It is unusual to hear the speech of a particular talker in isolation; speech is typically heard in the presence of interfering sounds, such as the voices of other talkers. This project aims to elucidate the mechanisms by which listeners segregate the formants constituting the speech of one talker from those constituting the speech of another.
There is extensive evidence that grouping “primitives” such as common onset time are important for the perceptual grouping of non-speech sounds, but few studies have investigated the role of such cues in the grouping of speech formants. Psychophysical experiments are being conducted using simplified speech stimuli that permit at least two possible perceptual organisations to compete with each other. These competitive configurations are used to quantify the relative impact of extraneous formants on speech intelligibility as their acoustic properties are manipulated. This enables a detailed investigation of the extent to which across-formant grouping is determined by general-purpose grouping cues and by speech-specific grouping cues.
The relationship between primitive and high-level grouping constraints will also be explored, by determining whether linguistic information presented just prior to a speech stimulus can increase the perceptual exclusion of a competitor formant.
Summary of findings: Results of these experiments support the notion that the contribution of a formant to the phonetic identity of a speech sound is governed by the type of that formant's acoustic source properties, rather than whether or not it matches the source properties of the other formants.
Summary of findings: A single contralateral formant can produce substantial informational masking of target speech. The effect of an extraneous formant on intelligibility depends primarily on variation of its frequency contour.

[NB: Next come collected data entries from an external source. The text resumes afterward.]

Calculated properties

Compound; Case; Method; Remark; Valence band maximum below the vacuum level [eV]
PtAsF; atomically thin sheet, uniaxial strain of +3% in the sheet plane, transverse to the shortest primitive vector; GGA-PBE; doubtful; 5.99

Crystal; System; Method; Remark; ΔH(298 K) of reaction [eV]
reaction 1/2 [RuCl2(CO)3]2(g) + SiH4(g) → Ru(s) + SiCl2(g) + 3 CO(g) + 2 H2(g); -; CCSD(T) with measured sublimation enthalpies; -; 2.07
reaction Ir(acac)(CO)2(g) + N2H4(g) → Ir(s) + 1/2 C2H4(g) + 2 HCN(g) + 4 CO(g) + 7/2 H2(g); acac: acetylacetonate; ωB97M(2) with measured sublimation enthalpies; the same calculation in ωB97M-V missed its lab check; 5.08
net deposition reaction TiCl4 (g) + 4⁄3 Si3H8 (g) -> TiSi2 (s) + 2 SiCl2 (g) + 16⁄3 H2 (g); -; CCSD(T) with measured sublimation enthalpies and rev-vdW-DF2's formation energy of the solid; -; 1.56
the reaction AlH3(N(CH3)3)(g) + MoO2Br2(g) → Mo(s) + 1/2 AlBr3(g) + 1/2 AlBr(g) + HCN(g) + 2 CO(g) + 11/2 H2(g); -; ωB97M(2) with measured sublimation enthalpies; the same calculation in ωB97M-V missed its lab check; 3.24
We ran PBEsol on Pb4C3Ge in P-4m2, no. 115 (at 2 GPa) and found that its atomic volume is 20.9 Å³ per atom.
When Ga4Al2P3As3 in P3m1, no. 156 (+0.5% uniaxial strain along [11-20]) is calculated with PET-OMat-S+D3(BJ) (machine-learned potential), the atomic volume is 21.6 Å³ per atom.
When ordered ZnS0.2Te0.8 in R3m, no. 160 is calculated with PBEsol, the atomic volume is 26.2 Å³ per atom.
When GeSn2N4 in P21/m, no. 11 (+1% uniaxial strain along [001]) is calculated with AM05, the atomic volume is 15.6 Å³ per atom.
We ran bond-order (force field) on ordered Zn0.5Cd0.5Te in P3m1, no. 156 and found that its atomic volume is 30.7 Å³ per atom.
We ran non-SCC DFTB (tight binding) on 3C-silicon carbide (-1% uniaxial strain along [001]) and found that its atomic volume is 10.5 Å³ per atom. In experiments on unstrained SiC (F-43m), the volume is 10.35 Å³/atom (diffraction).
When ordered W0.5Mo0.5SeTe in P-6m2, no. 187 (+0.75% biaxial strain in the (0001) plane) is calculated with r²SCAN+D3(BJ), the atomic volume is 23.1 Å³ per atom.
When Er3Co6Si2 in Im-3m is calculated with PBE, the atomic volume is 14.8 Å³ per atom.
When ordered Ca3Sn0.5Ge0.5O in P4/mmm, no. 123 (+2.4% biaxial strain in the (001) plane) is calculated with LDA, the atomic volume is 21.4 Å³ per atom.
We ran PBEsol on zinc tin nitride in F-43m, no. 216 and found that its atomic volume is 13.7 Å³ per atom.
We ran r²SCAN+D3(BJ) on bcc sodium (at 4 GPa) and found that its atomic volume is 26.8 Å³ per atom. In experiments on Na (Im-3m) at ambient pressure, the volume is 37.98 Å³/atom (78 K, diffraction).
We ran PET-MAD-S 1.6 (machine-learned potential) on sodium hexafluoroarsenate in R-3, no. 148 and found that its atomic volume is 12.1 Å³ per atom.
When Ge2BiAsTe5 in P3m1, no. 156 (P3m1 order with 10% unlike pairs) is calculated with rev-vdW-DF2, the atomic volume is 29.1 Å³ per atom.
We ran SevenNet-l3i5 (machine-learned potential) on ordered KTa0.5Nb0.5O3 in R3m, no. 160 (-3% biaxial strain in the (11-20) plane) and found that its atomic volume is 12.9 Å³ per atom.
When SnSi2Ge3 in P3m1 (+1% biaxial strain in the (0001) plane) is calculated with PBEsol, the atomic volume is 24.0 Å³ per atom.
We ran PBE on In6PtGe2O9 in Fm-3m, no. 225 (+1.5% biaxial strain in the (001) plane) and found that its atomic volume is 15.0 Å³ per atom. Experimentally, unstrained In6PtGe2O9 (Fm-3m) has a volume of 14.14 Å³/atom (293 K, diffraction).
We ran r2SCAN on IrRu3 in Pm-3m and found that its atomic volume is 13.7 Å³ per atom.
When NiCr2Se4 in Fd-3m, no. 227 (-1.5% uniaxial strain along [001]) is calculated with MACE-MPA-0 (machine-learned potential), the atomic volume is 19.3 Å³ per atom.
We ran PBE+D3(BJ) on ordered InSe0.75S0.25 in R3m, no. 160 (-1.6% biaxial strain in the (0001) plane) and found that its atomic volume is 28.0 Å³ per atom.
When cubic Cu2Se in Fm-3m is calculated with r2SCAN, the atomic volume is 16.1 Å³ per atom. Experimentally, Cu2Se (F-43m) has a volume of 16.60 Å³/atom (diffraction).
When cubic germanium telluride is calculated with r2SCAN, the atomic volume is 26.4 Å³ per atom. In experiments on GeTe (Fm-3m), the volume is 27.16 Å³/atom (diffraction).
When InGa2As3 in Cm, no. 8 is calculated with PET-MAD-S 1.6+D3(BJ) (machine-learned potential), the atomic volume is 24.3 Å³ per atom.
When SnPt3SSe7 in P3m1, no. 156 is calculated with GFN1-xTB (tight binding), the atomic volume is 18.6 Å³ per atom.
When wurtzite indium antimonide in P63mc, no. 186 is calculated with PBEsol, the atomic volume is 34.6 Å³ per atom. In experiments on InSb (F-43m), the volume is 33.85 Å³/atom (diffraction).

We ran PBEsol+DMFT on ZrNb2MoB4 (R-3m) and found that its theoretical energy gap is 0.00 eV.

Summary of findings: These findings extend those from earlier research using dichotic targets. Acoustic source type and competition, rather than acoustic similarity, govern the phonetic contribution of a formant, even when target and interfering formants are matched for loudness.
Summary of findings: In the absence of interference, a mismatch in F0 contour between F2 and F1+F3 has no detrimental effect on intelligibility. Intelligibility is reduced when an interfering formant (F2C) is added whose F0 contour matches that of F1+F3. As the difference in F0 between F2 and the other formants increases, intelligibility falls further. This effect depends on the mean difference in F0 between contours rather than the difference between contour shapes per se.
Summary of findings: The intelligibility of F1+F2+F3 is lowered when an interfering formant (F2C) with time-varying frequency (inverted F2 contour) and constant amplitude is presented in the opposite ear. Four other conditions tested manipulations of F2C in which the amplitude contour was divided into short segments (100 or 200 ms long) and the order of the segments was either retained or randomised to introduce abrupt discontinuities in the F2C frequency contour. No additional or differential effect of amplitude segmentation or segment-order randomisation was observed.